Constituents deserve legislative involvement during times of controversy

Lindsay Russell Dexter
December 2, 2016

It may be too late for the city of Rexburg to untangle the Airbnb mess it has caused, but there’s still time -- and hope -- for Idaho Falls.

The Idaho Falls mayor, city council and Idaho Falls Community Services have an opportunity to keep homeowners associations from meddling in private property rights -- by simply following Idaho state law.

House Bill 511 was passed during the 2016 legislative session and protects Idahoans from overzealous homeowners associations (HOA) that wish to impede the property rights of property owners affiliated with an HOA. Specifically, House Bill 511 which is now state law, safeguards property owners against HOAs that create new covenants that infringe on a homeowner's ability to rent out his private property. HB 511 extends to short-term rentals like Airbnb.

However, it would make sense for some Eastern Idaho city officials to be confused about HB 511, especially when two prominent Eastern Idaho state legislators went against it. President Pro Tempore Brent Hill and Senate Majority Leader Bart Davis voted against the legislation, which were votes that did undermine personal property rights. Hill and Davis were joined by 12 other nay votes, which included four Democrats. Nonetheless, the bill became law.
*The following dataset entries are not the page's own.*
First-principles data

formula & space group & system & theory & result \\
\hline
BaGe2 (barium digermanide) & I4/mmm, tetragonal & - & GGA-PBEsol & bulk modulus K 50 GPa \\
Ag2MgZn6 & C2/m, monoclinic & - & r²SCAN & mean bond length between the Ag site and its 11 nearest neighbours 2.814 Å \\
S7TeW3Zr & P3m1, trigonal & at p = 2 GPa & r2SCAN+D3(BJ) & mean atomic volume 19.0 Å³ per atom \\
Ga2GeTe & Aem2, orthorhombic & - & TASK & calculated electronic band gap 0.81 eV \\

In Rexburg, several Airbnb proponents testified that their HOAs had sent them notifications, which stated that the individual homeowners were violating rental covenants. However, those covenants were not in the original contracts, signed by the homeowners, prior to the passage of HB 51. Additionally, several of the proponents testified that their individual HOAs had made changes to the contracts in secret meetings where all of the property owners had not been properly notified.

Hill did not attend any of the Rexburg city council meetings to listen to the pleas of his constituents whose property rights were being stepped on. It's conceivable that Sen. Hill could have used his indepth knowledge of House Bill 511 (which he voted against) to clear up any confusion regarding the powers HOAs have -- or don’t have -- to regulate short-term rentals. Yet, Sen. Hill did not participate in Rexburg City Council meetings.

There is still hope for Idaho Falls property owners who belong to HOAs. Despite rumblings from a small number of local residents, Airbnb has not been on that city council’s agenda for discussion or public testimony. But, when it it lands on the agenda, which it probably will, perhaps Sen. Davis can insert himself into the discussion and cite HB 511, despite his nay vote, and put the kibosh on HOAs that are trying to encroach on private property owners.

Although Hill and Davis voted against House Bill 511, they still have the duty to educate their concerned constituents when important policy is addressed by state government. Their participation is especially imperative when they can provide expertise on a bill they both voted on only a few months earlier.